Global corporate travel management company, Direct Travel, has released its top predictions for 2026, highlighting how the next phase of business travel moves beyond transactions toward people-centred experiences.
Built on the company’s mission to blend human ingenuity with breakthrough technology, these insights explore how data, AI, and service excellence are converging to create travel that is effortless, personal, and rewarding.
“By 2026, travel won’t just be about getting from A to B – it will be about understanding why you’re going, who you’re engaging, and how the journey itself adds meaning,” said Christal Bemont, CEO of Direct Travel.
“The organisations that lead will be those that combine intelligence with empathy – where every trip is as intentional as it is efficient.”
“After a decade of digital transformation, we’re finally seeing the ‘heart’ and the ‘science’ of travel converge,” said Bemont. “Technology is no longer just a tool—it’s a bridge that connects people and purpose. Through AI, data, and open architecture, travel can once again feel personal, intuitive, and meaningful.
“The winners in 2026 will be those who use technology not to replace the human touch, but to elevate it.”

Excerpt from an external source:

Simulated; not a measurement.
{"formula": "LaRhIrGa2", "space_group": "I-4m2", "property": "relaxed structure and formation energy", "method": {"name": "r²SCAN", "program": "dft", "known_error": "On alloys and other crystals with few anions or none in our tests, it missed measured formation enthalpies by 0.05 eV per atom and volumes by 1.5% on average. Its competing phases and elements may have used any of our builds. Put on one zero, their energies agreed within 0.13 meV per atom in nine of ten, but about one magnetic run in fifty ended in another state."}, "notes": ["A learned potential took the relaxation's first steps, and DFT finished it. No distortion of lower symmetry was looked for, except any that an order of spins or orbitals brings, so the crystal may be unstable against one.", "The values with spin–orbit coupling rest on a further run, with no atom moved. All the others leave it out.", "The hull is built from a list of measured and predicted phases of these elements, in the same method. Most of those were relaxed by a learned potential and then loosely by DFT, which in a few left the potential's cell as it was.", "In our tests the cohesive energies of 22 transition metals missed by 0.4 eV per atom on average, and a compound carries its elements' errors in proportion.", "The states at the Fermi level are averaged over about 0.1 eV.", "The formation energy is relative to double hcp La, fcc Rh, fcc Ir and α-Ga.", "Our list of phases has no other structure of this formula, so none was compared."], "structure": {"cell": {"a": 4.311, "c": 10.13}, "sites": [["La", "2a", 0, 0, 0], ["Rh", "2c", 0, 0.5, 0.25], ["Ir", "2d", 0, 0.5, 0.75], ["Ga", "4e", 0, 0, 0.3689]], "relaxed_in": "r²SCAN", "before_relaxation": {"source": "a calculated one from the Alexandria database", "space_group": "I-4m2", "cell": {"a": 4.329, "c": 10.201}, "sites": [["La", "2a", 0, 0, 0], ["Rh", "2c", 0, 0.5, 0.25], ["Ir", "2d", 0, 0.5, 0.75], ["Ga", "4e", 0, 0, 0.3711]]}}, "values": {"formation_energy_eV_per_atom": -0.864, "energy_above_hull_meV_per_atom": 0, "cohesive_energy_eV_per_atom": 5.3, "band_gap_eV": 0.0, "states_at_fermi_level_per_eV_per_atom": 0.42, "unenhanced_sommerfeld_coefficient_mJ_per_K2_per_mol_of_atoms": 1.0, "density_g_per_cm3": 10.12, "volume_Å3_per_atom": 18.83, "magnetic_order": "none", "formation_energy_with_spin_orbit_eV_per_atom": -0.858, "band_gap_with_spin_orbit_eV": 0.0, "states_at_fermi_level_with_spin_orbit_per_eV_per_atom": 0.41, "dimensions_of_bonding": 3, "is_polar": false, "nearest_neighbours_Å": {"Ir–Ga": 2.47, "Rh–Ga": 2.47, "La–Ga": 3.32}, "neighbours": {"La": "8 Ga at 3.32 Å, 4 Rh at 3.33 Å and 4 Ir at 3.33 Å", "Rh": "4 Ga at 2.47 Å, 4 Ir at 3.05 Å and 4 La at 3.33 Å [distorted cuboctahedron]", "Ir": "4 Ga at 2.47 Å, 4 Rh at 3.05 Å and 4 La at 3.33 Å [distorted cuboctahedron]", "Ga": "2 Rh at 2.47 Å, 2 Ir at 2.47 Å, 1 Ga at 2.66 Å and 4 La at 3.32 Å"}, "lowest_mixture_of_other_formulas": [{"formula": "La2Rh3IrGa4", "space_group": "P-4m2", "share_of_atoms": 0.667, "formation_energy_eV_per_atom": -0.882, "structure_is_by_analogy": true}, {"formula": "LaIr2Ga2", "space_group": "P4/nmm", "share_of_atoms": 0.333, "formation_energy_eV_per_atom": -0.823, "structure_is_from": "OQMD"}], "energy_above_that_mixture_meV_per_atom": -2}, "notes_on_the_results": {"notes": ["The relaxed crystal is itself among the listed phases, one from OQMD.", "No lower state came from starting with parallel or opposed spins."]}, "run_times": {"relaxation_and_ground_state": ["The learned potential PET-MAD, first guess at the structure, which DFT may not use (5 atoms): 16 s on 4 vCPUs (AMD EPYC).", "r²SCAN single point, 11 runs: from 7 s (5 atoms, 432 k-points, light settings) to 31 s (10 atoms, 216 k-points, spin-polarised, light settings) on 4 vCPUs (AMD EPYC), summing to 2.5 min.", "r²SCAN single point (10 atoms, 256 k-points, spin-polarised, light settings): 20 s on 16 vCPUs (AMD EPYC).", "r²SCAN relaxation (5 atoms, 400 k-points, 6 steps): 15 s on 4 vCPUs (AMD EPYC).", "r²SCAN single point with band energies (5 atoms, 512 k-points, bands at 199 k-points): 22 s on 4 vCPUs (AMD EPYC).", "r²SCAN single point with density of states (5 atoms, 243 k-points, 1,944-point k-mesh for the density of states): 19 s on 4 vCPUs (AMD EPYC).", "r²SCAN+SOC single point with density of states (5 atoms, 243 k-points, 1,944-point k-mesh for the density of states): 17 s on 16 vCPUs (AMD EPYC).", "Together these used 24 vCPU-minutes."]}}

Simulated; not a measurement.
{"material": "amorphous Hf₅₃Zr₄₇ oxynitride with 25% N", "family": "amorphous high-κ oxides", "design": {"base": "Hf", "second": "Zr", "second_percent": 47, "third": null, "third_percent": 0, "fourth": null, "fourth_percent": 0, "nitrogen": 25}, "nominal_atomic_percent": {"Hf": 19.08, "N": 16.0, "O": 48.0, "Zr": 16.92}, "method": "The learned potential PET-MAD-S 1.6 cooled 6 melts of about 100 atoms (starting temperature 4300 to 4500 K) at 95 to 290 K/ps, with its pressure corrected to DFT's, to 45% of their starting temperature, and then to 300 K in a few ps. r²SCAN+rVV10 then relaxed each glass's atoms and volume at 0 K. Springs kept the hot anions from pairing. So fast a quench leaves more disorder than a real glass has, and the composition may really crystallise or unmix. VASP then calculated the cells in r²SCAN+rVV10 at one k-point, without spin. A cell counts as relaxed if no force is over 0.15 eV/Å. A learned potential proposes how the ions follow a strain or a field, and directions in which it slides are pinned. That can leave one cell's modulus a fifth too high. The moduli are Voigt's averages, an upper bound. Neighbours are counted within 1.32 times the cation's usual distance to its three nearest anions, and their means are over the cations. The mean bond length averages each kind of bond's median. The formation energy is from the elements' crystals and molecules, whose runs had their own cutoff and k-meshes, with no correction. The electrons' responses are plain r²SCAN's. The spectrum is of independent electrons on a finer mesh, with the empty bands raised by HSE06's shift. Tauc's line is fitted where α is 30,000 to 200,000 per cm, and no gap is given where it ends well below the cells' lowest transitions. The index is at 633 nm, from ε∞ in a finite field, with that spectrum's dispersion.", "check_against_measurements": {"summary": "Against measurements on dense films and bulk glasses of oxides and oxynitrides, this method's mean error, and its root-mean-square error in a change, were: density 1% low and 5% (45 cases); Young's modulus 18% low and 21% (29 cases); index 1% high and 3% (34 cases); dielectric constant κ 3% low and 37% (76 cases); Tauc gap 13% low and 23% (31 cases, and 1 with no value). Over amorphous materials of all sorts, they were 1% high and 2% for 50 bond lengths, and 1% high and 13% for 53 coordination numbers. No formation energy or thermal conductivity was compared.", "properties": {"density": {"bar": "met", "least_change_taken_as_resolved": "12%"}, "Young's modulus": {"bar": "missed, with an error in a change of 21% (23% among films), against a bar of 11% and 64% for predicting no change", "least_change_taken_as_resolved": "26%"}, "refractive index": {"bar": "missed, with an error in a change of 4.1% among films, against a bar of 3.5% and 19% for predicting no change", "least_change_taken_as_resolved": "7%"}, "dielectric constant κ": {"bar": "missed, with an error in a change of 37% (45% among films), against a bar of 15% and 90% for predicting no change", "least_change_taken_as_resolved": "57%"}, "Tauc gap": {"bar": "missed, with an error in a change of 23%, against a bar of 9% and 39% for predicting no change", "least_change_taken_as_resolved": "26%"}, "mean bond length": {"bar": "missed, with an error in a change of 2.7% among films, against a bar of 2% and 22% for predicting no change", "least_change_taken_as_resolved": "4%"}, "mean coordination number": {"bar": "missed, with an error in a change of 13% (15% among films), against a bar of 10% and 69% for predicting no change", "least_change_taken_as_resolved": "17%"}}}, "known_limit": "In the comparison with measurements, five of nine films with much La or Zr had a calculated κ of 1.6 to 1.8 times the measured one, though two of LaLuO₃ had a third too little. So a rise in κ that comes from adding either may not be real.", "density_g_per_cm3": {"mean": 7.769, "standard_error": 0.067, "cells": 6}, "youngs_modulus_gpa": {"mean": 141.787, "standard_error": 6.471, "cells": 6}, "refractive_index": {"mean": 2.361, "standard_error": 0.012, "cells": 4}, "static_dielectric_constant": {"mean": 26.656, "standard_error": 1.182, "cells": 4}, "tauc_gap_ev": {"mean": 3.59, "standard_error": 0.035, "cells": 4}, "mean_coordination": {"mean": 6.176, "standard_error": 0.064, "cells": 6}, "mean_bond_length_angstrom": {"mean": 2.133, "standard_error": 0.004, "cells": 6}, "formation_energy_ev_per_atom": {"mean": -3.141, "standard_error": 0.011, "cells": 6}, "reuss_lower_bound_on_youngs_modulus_gpa": 118.265, "neighbours": {"Hf": {"N": {"number": 1.737, "median_distance_angstrom": 2.14}, "O": {"number": 4.465, "median_distance_angstrom": 2.114}}, "N": {"Hf": {"number": 2.062, "median_distance_angstrom": 2.14}, "Zr": {"number": 1.812, "median_distance_angstrom": 2.162}}, "O": {"Hf": {"number": 1.767, "median_distance_angstrom": 2.114}, "Zr": {"number": 1.573, "median_distance_angstrom": 2.139}}, "Zr": {"N": {"number": 1.706, "median_distance_angstrom": 2.162}, "O": {"number": 4.441, "median_distance_angstrom": 2.139}}}, "spectrum": {"note": "Near and below the gap it includes the defect states that so fast a quench leaves.", "photon_energy_ev": [2.6, 3.1, 3.6, 4.1, 4.6, 5.1, 5.6, 6.1, 6.6], "epsilon_2": [0.0, 0.0, 0.025, 0.466, 1.518, 2.747, 3.82, 4.805, 5.373]}, "notes_on_the_results": {"remarks": ["2 of the 6 melts showed Bragg peaks at first, and ended amorphous only when cooled again, faster.", "HSE06's highest filled and lowest empty levels at Γ, which may be a defect's, lie 3.69, 3.63, 3.68, 3.61 eV apart in the cells. It puts the six levels on each side of the gap 0.88 eV further apart, on average, than r²SCAN does.", "Tauc's line is fitted to the cells' mean r²SCAN spectrum of independent electrons, raised by that much, where α is 30,000 to 200,000 cm⁻¹. α first reaches 10,000 cm⁻¹ at 3.80 eV and 100,000 cm⁻¹ at 4.55 eV.", "The cells' own indices are 2.360, 2.369, 2.385, 2.329, and those cells' mean density is 7.835 g/cm³."]}, "run_times": ["melt and quench on the learned potential PET-MAD-S 1.6 (with VASP's single points, to correct its pressure), 6 runs (100 atoms): 5,744 to 8,876 s each on 4 vCPUs (AMD EPYC).", "r²SCAN+rVV10 relaxation in VASP, 6 runs (100 atoms): 529 to 1,305 s each on 16 vCPUs (AMD EPYC).", "r²SCAN response to a field in VASP, 4 runs (100 atoms): 1,483 to 2,143 s each on 16 vCPUs (AMD EPYC).", "r²SCAN+rVV10 force constants in VASP, 4 runs (100 atoms): 546 to 637 s each on 16 vCPUs (AMD EPYC, Intel Xeon).", "r²SCAN+rVV10 elastic constants in VASP, 6 runs (100 atoms): 880 to 1,499 s each on 16 vCPUs (AMD EPYC, Intel Xeon).", "HSE06 levels in VASP, 4 runs (100 atoms): 206 to 336 s each on 16 vCPUs (AMD EPYC).", "r²SCAN optical spectrum in VASP, 4 runs (100 atoms): 595 to 975 s each on 16 vCPUs (AMD EPYC)."]}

Sarah Kuberry Martino, Chief Product Officer, added: “Agentic AI will evolve rapidly moving from support assistant to strategic co-pilot.”

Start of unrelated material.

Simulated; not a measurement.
{"property": "adsorption energy", "adsorbate": "C2H6", "adsorbate_name": "ethane", "adsorbate_formula": "C2H6", "surface": "bare α-Al₂O₃(0001)", "series": ["Adsorption of ethyl compounds, EtX, on bare α-Al₂O₃(0001), changing the head group X", "Adsorption of the C2 hydrocarbons on bare α-Al₂O₃(0001), changing the order of the C–C bond", "Adsorption of C2H6 on bare oxides, changing the oxide", "Adsorption of C2H6 on α-Al₂O₃(0001), changing how the surface is ended"], "definition": "The energy of the slab with one adsorbate, less those of the relaxed clean slab and the free adsorbate, so that a negative one means binding. It has no zero-point, thermal or spin–orbit term.", "method": "Plane-wave PAW DFT in our DFT code, with a dipole correction and Gaussian smearing of 0.01 eV, extrapolated to none. r²SCAN+rVV10 relaxed the slabs at a cutoff of 570 eV with the Γ point. rev-vdW-DF2, RPBE-D3, HSE06-D3 and ωB97M-V are self-consistent single points on those structures, at 510 eV (570 for ωB97M-V). D3 is the dftd3 library's, with zero damping for RPBE and Becke–Johnson damping for HSE06. VASP 6.6.1 repeated the main single points at 600 eV, from two starts of the spins and with a free moment. The free adsorbate is in a box, at Γ. Our DFT code's cutoffs are the middle of a smooth edge, and its single points have its search for lower electronic states. The slab's runs have no spin, and that with the adsorbate was tested for a magnetic state.", "slab": "The slab was cut from the bulk crystal, with 4 Al–O₃–Al layers, of which the lowest is held. Its back is bare and relaxed. Its cell has 56 Al and 84 O, and one adsorbate on one side, which is 0.73 per nm².", "search": "The learned potential PET-MAD with D3 proposed poses from 80 starts and 48 further moves. DFT took a few steps in 6 trials, and went on to relax 3. The search was for the whole molecule, and didn't look for its reactions, whose products may lie much lower. Starts were put in contact, so a barrier may lie between the gas and a structure here.", "known_errors": "Against 25 measured energies of small molecules on bare MgO, TiO₂ and ZnO, r²SCAN+rVV10 passed our check. It missed them by 0.12 eV on average (20% of their mean), always binding too strongly, and changes between like cases by 0.08 eV (23%). The other methods' errors in the energies were 9% in rev-vdW-DF2, 17% in RPBE-D3, 24% in HSE06-D3 and 19% in ωB97M-V. In 76 adsorptions of molecules on silicon and, less often, its oxide and nitride, mostly weak ones, the mean differences from our values corrected to CCSD(T) were 8% (0.05 eV) for r²SCAN+rVV10, 10% for rev-vdW-DF2, 12% for ωB97M-V, 15% for RPBE-D3 and 17% for HSE06-D3. In 70 random cases, two searches that were at least as thorough as this one differed by over 0.05 eV in five (by up to 1.2 eV, or about 50%), and in a sixth only one of them found a minimum with the molecule whole. So a lower structure is missed in a few per cent or more. In 25 cases, 1.3 to 2 times the area moved the energy by 0.02 eV on average (1%), and 0.19 at most. In 27 cases on nine crystalline faces, a slab half as thick again moved it by 0.01 eV on average (1%) and 0.08 at most, but on rutile TiO₂(110) the thickness moved it by up to 0.3 eV (12%).", "adsorption_energy_eV": {"r²SCAN+rVV10": -0.52, "rev-vdW-DF2": -0.42, "RPBE-D3": -0.44, "HSE06-D3": -0.57, "ωB97M-V": -0.51, "r²SCAN+rVV10 in VASP": -0.53}, "agreement": "The 5 functionals agree on the sign. They span 0.15 eV, or 29% of r²SCAN+rVV10's value.", "log10_of_the_desorption_rate_per_s": {"about": "Only an estimate, which takes the binding energy for the barrier. Its prefactor of 1e15 per second is assumed, and could be off by two or three powers of ten. Each 0.1 eV of error in the energy is about another, and r²SCAN+rVV10 mostly binds too strongly, so the true rate is probably higher, and may lie outside the range. A reaction may come first.", "150 °C": {"r²SCAN+rVV10": 9, "range_over_the_functionals": [8, 10]}, "300 °C": {"r²SCAN+rVV10": 10, "range_over_the_functionals": [10, 11]}}, "in_r²SCAN+rVV10": {"geometry": {"about": "A bond here is a distance within 0.4 Å of the sum of two covalent radii, or 0.3 Å with H, and a partial one within about 0.7 Å.", "binding": "Its C is near enough to the surface's Al for a long or partial bond.", "bonds_to_the_surface": {"adsorbate C (which had bonds to 1 C and 3 H) to surface Al (which had bonds to 3 O)": {"ang": [2.44], "bond_index_ICOBI": [0.13]}}, "height_of_its_lowest_C_over_the_outermost_Al_and_O_ang": 2.73, "its_most_changed_bonds_free_and_adsorbed_ang": {"C–H": [[1.091, 1.108], [1.091, 1.102], [1.091, 1.09], [1.091, 1.09]], "C–C": [[1.522, 1.522]]}, "largest_move_in_the_slab_but_for_H_ang": {"Al": 0.2}, "shortest_distance_to_its_periodic_images_ang": 9.89}, "parts_of_the_energy_eV": {"straining_the_slab": 0.11, "straining_the_adsorbate": 0.05, "joining_the_two_in_those_shapes": -0.68}, "rVV10's_term_within_the_whole_eV": -0.18, "bader_charges_e": {"net_on_the_adsorbate's_atoms": 0.0, "at_its_closest_bonds_before_and_after": {"adsorbate C (which had bonds to 1 C and 3 H)": [0.06, -0.07], "surface Al (which had bonds to 3 O)": [2.55, 2.56]}}, "dipole_of_the_free_adsorbate_debye": 0.0, "shift_of_the_vacuum_level_on_adsorption_eV": -0.38, "structure": {"about": "In Å, from the slab's nearest atom, with z along the outward normal.", "cell_ang": [[12.576, 0.0, 0.0], [-6.288, 10.891, 0.0], [0.0, 0.0, 28.0]], "adsorbate": ["C 1.24 -1.20 2.83", "C 0.31 -0.07 2.42", "H 2.09 -0.81 3.40", "H 1.61 -1.73 1.96", "H 0.71 -1.91 3.47", "H 0.84 0.70 1.84", "H -0.11 0.49 3.26", "H -0.59 -0.46 1.92"], "nearest_atoms_of_the_slab": ["Al 0.00 0.00 0.00", "O -1.29 -1.06 -0.35", "O 1.55 -0.59 -0.37", "O -0.28 1.64 -0.35", "O 0.62 -3.01 -0.33", "O 3.18 -2.62 -0.34", "O 2.29 2.03 -0.33", "Al 1.78 -2.07 -1.50", "O -2.92 0.96 -0.33", "Al 2.68 0.51 -1.21", "Al 4.49 -1.56 -0.24", "Al 0.89 -4.67 -0.23", "Al -0.90 -2.58 -1.21", "Al 0.89 2.58 -1.49"]}}, "orbital_levels_from_the_vacuum_eV": {"about": "A thin slab's edges differ from a thick crystal's, and may be those of either face. An empty level within 1.2 eV of the vacuum is left out.", "r²SCAN+rVV10": {"clean_slab_over_the_whole_zone": {"highest_filled": -6.63, "lowest_empty": -1.29}, "free_adsorbate": {"highest_filled": -8.42}, "with_the_adsorbate_on_the_mesh": {"highest_filled": -6.27, "shares_of_those_on_the_adsorbate": [0.0]}}, "HSE06": {"clean_slab_over_the_whole_zone": {"highest_filled": -7.37}, "free_adsorbate": {"highest_filled": -9.18}, "with_the_adsorbate_on_the_mesh": {"highest_filled": -7.0, "shares_of_those_on_the_adsorbate": [0.0]}}}, "runs_below": "They are those on the slab with its adsorbate, and any that ran out of memory. The references' had like inputs, and are left out with their warnings. The first steps were stopped after six on purpose, which our DFT code can call a failure.", "run_times": ["search for poses with the learned potential PET-MAD-S 1.6.0 and D3 (148 atoms): 2,674 s on 16 vCPUs (AMD EPYC).", "r²SCAN+rVV10 first steps from several poses in our DFT code, 2 runs (148 atoms): 162 to 310 s each on 8 vCPUs (AMD EPYC).", "r²SCAN+rVV10 relaxation in our DFT code, 3 runs (148 atoms): 124 to 308 s each on 8 vCPUs (AMD EPYC).", "r²SCAN+rVV10 single point in our DFT code (148 atoms): 211 s on 8 vCPUs (AMD EPYC).", "rev-vdW-DF2 and RPBE single points in our DFT code (148 atoms): 46 s on 8 vCPUs (AMD EPYC).", "HSE06 single point in our DFT code (148 atoms): 13 s on one H200.", "ωB97M-V single point in our DFT code (148 atoms): 16 s on one H200."]}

“But as we embrace these new capabilities, responsible data use will become a defining factor. Companies that build on trusted, clean, and transparent data models will strengthen traveller confidence, while those that rush ahead risk eroding it. In 2026, trust will be the new competitive advantage.”

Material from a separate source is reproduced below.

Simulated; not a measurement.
{"formula": "Ga8As7P", "space_group": "F-43m", "property": "point defect", "of": {"defect": "P on As's site", "site": ["As", "4a", 0, 0, 0]}, "method": {"name": "r²SCAN supercell at one k-point, searched from several starting structures in PBEsol, corrected for its size, and set against HSE06's band edges", "program": "VASP 6.6.1, with our DFT code for the band edges and the permittivity, and pydefect 0.10.1 for the correction", "known_error": "This sort of defect wasn't checked systematically, but donors' levels deeper than 0.1 eV were 0.4 eV from measured ones on average, and anion vacancies' 0.6 eV; formation energies were 0.5 eV off for Schottky and Frenkel pairs, nearly all in halides, and a like calculation of neutral oxygen vacancies was 0.8 eV off."}, "notes": ["Charges from +2 to −2 were calculated, in a supercell of 64 atoms whose images lie 11.3 Å apart. There, at one mean-value k-point, away from Γ, VASP relaxed twelve defect structures with PBEsol, and then, with r²SCAN, the best at each charge that the defect held. A relaxation stops, often at its first step in the second functional, once it is predicted to gain under 4 meV more in the first or 8 meV in the second, and that gain is counted. One that runs out of steps may have up to 50 meV left. The size correction (after Kumagai and Oba) uses a static permittivity of 13.2. Of two sites it is on the one that is lowest at a charge of 0, by 0.01 eV in PBEsol. Its other charges were started only there, and on another site its levels may differ.", "An electron that might trap itself beside it wasn't sought. Only the nearest neighbours are listed, so longer bonds may be left out.", "The remaining notes are on the crystal's structure and ground state.", "The gap in r²SCAN is typically 20 to 30% too narrow, by our tests."], "values": {"host_band_gap_eV": 1.49, "stable_charges": [0], "transition_levels": [], "formation_energy_with_fermi_level_at_valence_band_top_eV": {"0": 0.04}, "formation_energy_with_fermi_level_in_mid_gap_eV": 0.04, "growth_for_these_energies": {"favours_the_defect": "most", "chemical_potentials_from_elements_at_0_K_eV": {"P": -0.14, "As": 0.0}, "in_equilibrium_with": ["solid GaP from the Materials Project"]}}, "structure": {"cell": {"a": 11.278}, "sites": [["Ga", "16e", 0.1251, 0.1251, 0.1251], ["Ga", "16e", 0.6227, 0.6227, 0.6227], ["As", "4a", 0, 0, 0], ["As", "24g", -0.0001, 0.25, 0.25], ["P", "4b", 0.5, 0.5, 0.5]], "relaxed_in": "r²SCAN", "starting_structure": "an ordered model of a disordered alloy, made by putting other elements into a structure from the Materials Project or the Crystallography Open Database and relaxing it with the learned potential PET-OMat"}, "ground_state": {"method": "r²SCAN", "program": "our DFT code", "energy_above_hull_meV_per_atom": 3, "magnetic_order": "none"}, "notes_on_the_results": {"notes": ["Aligned by the mean electrostatic potential, HSE06's valence-band top lies 0.17 eV below r²SCAN's, and its conduction-band bottom 0.24 eV above r²SCAN's, whose gap is 1.08 eV with the supercell's settings. Unless it is said below, a deep level stays put while those edges move, so its depth changes by that edge's shift.", "The defect is neutral at every Fermi level, with no level in the gap.", "At a charge of 0, it has 4 Ga at 2.38 Å, where As had 4 Ga at 2.44 Å.", "These energies put the crystal 3 meV per atom above its competing phases of other formulas, which is within the functional's error, so it is taken as level with them, which narrows the chemical potentials' range or fixes them."]}, "run_times": {"this_property": ["Our DFT code, r²SCAN single point (16 atoms, 3×3×3 k-mesh): 8 s on 4 vCPUs (AMD EPYC).", "Our DFT code, HSE06 single point (16 atoms, 4×4×4 k-mesh): 50 s on 16 vCPUs (AMD EPYC).", "Our DFT code, r²SCAN single point with band energies (16 atoms, 4×4×4 k-mesh, bands at 4 k-points): 12 s on 4 vCPUs (AMD EPYC).", "Our DFT code, r²SCAN DFPT Γ-point phonons, permittivity and Born charges with their ground state (16 atoms, 4×4×4 k-mesh, 7×7×7 k-mesh for the density and further k-points of its own for the field's response): 97 s on 16 vCPUs (AMD EPYC).", "pydefect, finite-size charge corrections, 10 runs: 2 to 3 s each on 4 vCPUs, summing to 22 s.", "Its runs, timed or not, include those on the perfect crystal, and any on an element, but not those behind its hull of competing phases."]}}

“We’ll see AI move from reactive to truly predictive,” noted Martin Tuncaydin, EVP of Data, AI, and Engineering. “Voice-enabled travel assistants will become an invisible layer of the traveller journey-resolving disruptions, predict needs, and surface insights before travellers even ask. The magic happens when data and conversation merge, creating an ecosystem that learns from every interaction and makes each journey smarter than the last.”
“AI will make service faster – but speed isn’t the same as care,” said Dave Breslin, EVP, Customer Experience. “In 2026, the paradox will be clear: automation will handle the routine, but travelers will crave deeper human connection when it matters most. The role of the travel expert will become even more valuable—empowered by AI insights to deliver higher-impact service with greater empathy and precision.”
“Loyalty programs are on the verge of reinvention,” said Rene Scheeberger, SVP, Leisure Supplier Relations. “As financial models tighten, many programs will quietly devalue points or shift redemption structures—but that opens the door for innovation. We’ll see a new era of loyalty built on flexibility and relevance, connecting travelers to experiences that align with their personal and professional lives, not just their spend.”
According to Direct Travel, 2026 will mark a defining shift for business travel, from a world of transactions to one of transformation. With AI and data removing friction, and human expertise guiding every journey, travel will become more personal, contextual, and secure than ever before.